▸ **DESCRIPTION OF THE TASK**: Could the data underneath be repeated exactly, in full?

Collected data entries
Content starts

the Co-Pt-Ni compound Co2PtNi (No. 47) was studied in DFT (PBEsol), where its magnetic moment equals 1.15 μB per atom.
Within DFT (r2SCAN), Li2MgCr3O8 (lithium magnesium chromium oxide) (No. 166) is found to have a magnetic moment of 0.43 μB per atom.
When unstrained ZrFe2 (Fd-3m) is measured, the saturation moment per atom is 1.153 μB (single crystal, 4.2 K, saturation magnetization). Within DFT (PBEsol), C15 ZrFe2 (No. 227) (-1.5% axial strain in the [110] direction) is found to have a magnetic moment of 0.97 μB per atom.
Within DFT (PBE), the Co-Pd-Au-Cu compound CoPd2Au2Cu (No. 6) (biaxial ε∥ = -2%, (001) plane) is found to have a magnetic moment of 0.37 μB per atom.
the Co-Fe-Ni compound Co3Fe2Ni (No. 25) was studied in DFT (r2SCAN), where its magnetic moment equals 1.92 μB per atom.
In the lab, unstrained Ni (Fm-3m) shows a saturation moment per atom of 0.606 μB (extrapolated to 0 K). fcc Ni (biaxial ε∥ = +1.6%, (111) plane) was studied in DFT (PBEsol), where its magnetic moment equals 0.64 μB per atom.
Within DFT (PBEsol), NbNiSi2 (niobium nickel silicide) (No. 119) (in the NbNiAl2 lattice) is found to have a magnetic moment of 0.00 μB per atom.
Within DFT (PBE), the Co-Ag-Pd compound Co2AgPd (No. 187) is found to have a magnetic moment of 0.97 μB per atom.
CdCl2-type NiI2 (No. 166) was studied in DFT (r2SCAN) (remark: not the ground state), where its magnetic moment equals 0.67 μB per atom.
Within SCAN, WReSe4 (tungsten rhenium selenide) (No. 187) is found to have a magnetic moment of 0.16 μB per atom.
Within DFT (PBE), CaCu5-type YNi5 (biaxial ε∥ = +3%, (0001) plane) is found to have a magnetic moment of 0.22 μB per atom.
Zr3Co3Ge2Si (No. 189) was studied in DFT (PBEsol) (remark: doubtful), where its magnetic moment equals 0.08 μB per atom.
Al5Co2MnPtNi (No. 6) was studied in TPSS, where its magnetic moment equals 0.07 μB per atom.
Within PBE+U+D3(BJ), juangodoyite (Na2CuC2O6) is found to have a magnetic moment of 0.09 μB per atom.
Experimentally, EuZn2Ge2 (I4/mmm) has a saturation moment per atom of 1.32 μB (powder, in a saturating field, 2 K, magnetization at 5.5 T). Within DFT (PBEsol), EuZn2Ge2 (europium zinc germanide) (No. 129) is found to have a magnetic moment of 1.37 μB per atom.
Within DFT (PBE), MnFeCo3Pd3 (Pmmm) (on the lattice of MnFeCo3Ni3) is found to have a magnetic moment of 0.97 μB per atom.
MnFe2Ni9 (P-3m1) (+3% biaxial strain in the (0001) plane) was studied in DFT (PBEsol), where its magnetic moment equals 1.21 μB per atom.
BaMnSb2 (I4/mmm) was studied in DFT (PBE) (remark: not the ground state), where its magnetic moment equals 1.06 μB per atom.
Heusler MnRu2Si (Fm-3m) (+1.5% biaxial strain in the (001) plane) was studied in DFT (PBEsol), where its magnetic moment equals 0.75 μB per atom.
Within DFT (PBEsol), CoCdCr4O8 (cobalt cadmium chromium oxide) (No. 216) (remark: not the ground state) is found to have a magnetic moment of 1.07 μB per atom.
Cr2Mn2O7 (chromium manganese oxide) (No. 43) was studied in DFT (r2SCAN), where its magnetic moment equals 1.09 μB per atom.
Within DFT-LDA, VCl2 (vanadium chloride) (No. 12) (ε_biax = -3% in the (001) plane, all other strains zero) is found to have a magnetic moment of 0.00 μB per atom.
Experimentally, PdCo (alloy, Fm-3m) has a saturation moment per atom of 1.165 μB (magnetic induction). the Pd-Co compound PdCo (No. 164) was studied in DFT (PBE), where its magnetic moment equals 1.06 μB per atom.
Within DFT (PBE), SrBaRhO4 (strontium barium rhodium oxide) (No. 107) (remark: doubtful) is found to have a magnetic moment of 0.00 μB per atom.
Ti3InO6 (titanium indium oxide) (No. 146) was studied in WC, where its magnetic moment equals 0.27 μB per atom.
Measurements on Co (P63/mmc) at ambient pressure find a saturation moment per atom of 1.72 μB (bulk). alpha-Co (No. 194) (pressurized to 20 GPa) was studied in DFT-LDA, where its magnetic moment equals 1.48 μB per atom.
Within DFT (PBE), the Mn-Zn compound MnZn (No. 221) (biaxial ε∥ = +1%, (110) plane) is found to have a magnetic moment of 1.40 μB per atom.
Within DFT (PBE), L12 Fe3Pd (pressurized to 3 GPa) is found to have a magnetic moment of 2.11 μB per atom.
YMn6NiO12 (yttrium manganese nickel oxide) (No. 12) was studied in DFT (r2SCAN), where its magnetic moment equals 1.25 μB per atom.
CaMn2Sb2 (calcium manganese antimonide) (No. 164) was studied in hybrid DFT (HSE06), where its magnetic moment equals 0.00 μB per atom.
Within DFT (PBE), Sr2RuSnO6 (C2/m) (+1% biaxial strain in the (100) plane) is found to have a magnetic moment of 0.20 μB per atom.
CaLuMn2O6 (calcium lutetium manganese oxide) (No. 26) was studied in DFT (r2SCAN), where its magnetic moment equals 0.70 μB per atom.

Content ends

▸ **SOLUTION**:
the Co-Pt-Ni compound Co2PtNi (No. 47) was studied in DFT (PBEsol), where its magnetic moment equals 1.15 μB per atom.
Within DFT (r2SCAN), Li2MgCr3O8 (lithium magnesium chromium oxide) (No. 166) is found to have a magnetic moment of 0.43 μB per atom.
When unstrained ZrFe2 (Fd-3m) is measured, the saturation moment per atom is 1.153 μB (single crystal, 4.2 K, saturation magnetization). Within DFT (PBEsol), C15 ZrFe2 (No. 227) (-1.5% axial strain in the [110] direction) is found to have a magnetic moment of 0.97 μB per atom.
Within DFT (PBE), the Co-Pd-Au-Cu compound CoPd2Au2Cu (No. 6) (biaxial ε∥ = -2%, (001) plane) is found to have a magnetic moment of 0.37 μB per atom.
the Co-Fe-Ni compound Co3Fe2Ni (No. 25) was studied in DFT (r2SCAN), where its magnetic moment equals 1.92 μB per atom.
In the lab, unstrained Ni (Fm-3m) shows a saturation moment per atom of 0.606 μB (extrapolated to 0 K). fcc Ni (biaxial ε∥ = +1.6%, (111) plane) was studied in DFT (PBEsol), where its magnetic moment equals 0.64 μB per atom.
Within DFT (PBEsol), NbNiSi2 (niobium nickel silicide) (No. 119) (in the NbNiAl2 lattice) is found to have a magnetic moment of 0.00 μB per atom.
Within DFT (PBE), the Co-Ag-Pd compound Co2AgPd (No. 187) is found to have a magnetic moment of 0.97 μB per atom.
CdCl2-type NiI2 (No. 166) was studied in DFT (r2SCAN) (remark: not the ground state), where its magnetic moment equals 0.67 μB per atom.
Within SCAN, WReSe4 (tungsten rhenium selenide) (No. 187) is found to have a magnetic moment of 0.16 μB per atom.
Within DFT (PBE), CaCu5-type YNi5 (biaxial ε∥ = +3%, (0001) plane) is found to have a magnetic moment of 0.22 μB per atom.
Zr3Co3Ge2Si (No. 189) was studied in DFT (PBEsol) (remark: doubtful), where its magnetic moment equals 0.08 μB per atom.
Al5Co2MnPtNi (No. 6) was studied in TPSS, where its magnetic moment equals 0.07 μB per atom.
Within PBE+U+D3(BJ), juangodoyite (Na2CuC2O6) is found to have a magnetic moment of 0.09 μB per atom.
Experimentally, EuZn2Ge2 (I4/mmm) has a saturation moment per atom of 1.32 μB (powder, in a saturating field, 2 K, magnetization at 5.5 T). Within DFT (PBEsol), EuZn2Ge2 (europium zinc germanide) (No. 129) is found to have a magnetic moment of 1.37 μB per atom.
Within DFT (PBE), MnFeCo3Pd3 (Pmmm) (on the lattice of MnFeCo3Ni3) is found to have a magnetic moment of 0.97 μB per atom.
MnFe2Ni9 (P-3m1) (+3% biaxial strain in the (0001) plane) was studied in DFT (PBEsol), where its magnetic moment equals 1.21 μB per atom.
BaMnSb2 (I4/mmm) was studied in DFT (PBE) (remark: not the ground state), where its magnetic moment equals 1.06 μB per atom.
Heusler MnRu2Si (Fm-3m) (+1.5% biaxial strain in the (001) plane) was studied in DFT (PBEsol), where its magnetic moment equals 0.75 μB per atom.
Within DFT (PBEsol), CoCdCr4O8 (cobalt cadmium chromium oxide) (No. 216) (remark: not the ground state) is found to have a magnetic moment of 1.07 μB per atom.
Cr2Mn2O7 (chromium manganese oxide) (No. 43) was studied in DFT (r2SCAN), where its magnetic moment equals 1.09 μB per atom.
Within DFT-LDA, VCl2 (vanadium chloride) (No. 12) (ε_biax = -3% in the (001) plane, all other strains zero) is found to have a magnetic moment of 0.00 μB per atom.
Experimentally, PdCo (alloy, Fm-3m) has a saturation moment per atom of 1.165 μB (magnetic induction). the Pd-Co compound PdCo (No. 164) was studied in DFT (PBE), where its magnetic moment equals 1.06 μB per atom.
Within DFT (PBE), SrBaRhO4 (strontium barium rhodium oxide) (No. 107) (remark: doubtful) is found to have a magnetic moment of 0.00 μB per atom.
Ti3InO6 (titanium indium oxide) (No. 146) was studied in WC, where its magnetic moment equals 0.27 μB per atom.
Measurements on Co (P63/mmc) at ambient pressure find a saturation moment per atom of 1.72 μB (bulk). alpha-Co (No. 194) (pressurized to 20 GPa) was studied in DFT-LDA, where its magnetic moment equals 1.48 μB per atom.
Within DFT (PBE), the Mn-Zn compound MnZn (No. 221) (biaxial ε∥ = +1%, (110) plane) is found to have a magnetic moment of 1.40 μB per atom.
Within DFT (PBE), L12 Fe3Pd (pressurized to 3 GPa) is found to have a magnetic moment of 2.11 μB per atom.
YMn6NiO12 (yttrium manganese nickel oxide) (No. 12) was studied in DFT (r2SCAN), where its magnetic moment equals 1.25 μB per atom.
CaMn2Sb2 (calcium manganese antimonide) (No. 164) was studied in hybrid DFT (HSE06), where its magnetic moment equals 0.00 μB per atom.
Within DFT (PBE), Sr2RuSnO6 (C2/m) (+1% biaxial strain in the (100) plane) is found to have a magnetic moment of 0.20 μB per atom.
CaLuMn2O6 (calcium lutetium manganese oxide) (No. 26) was studied in DFT (r2SCAN), where its magnetic moment equals 0.70 μB per atom.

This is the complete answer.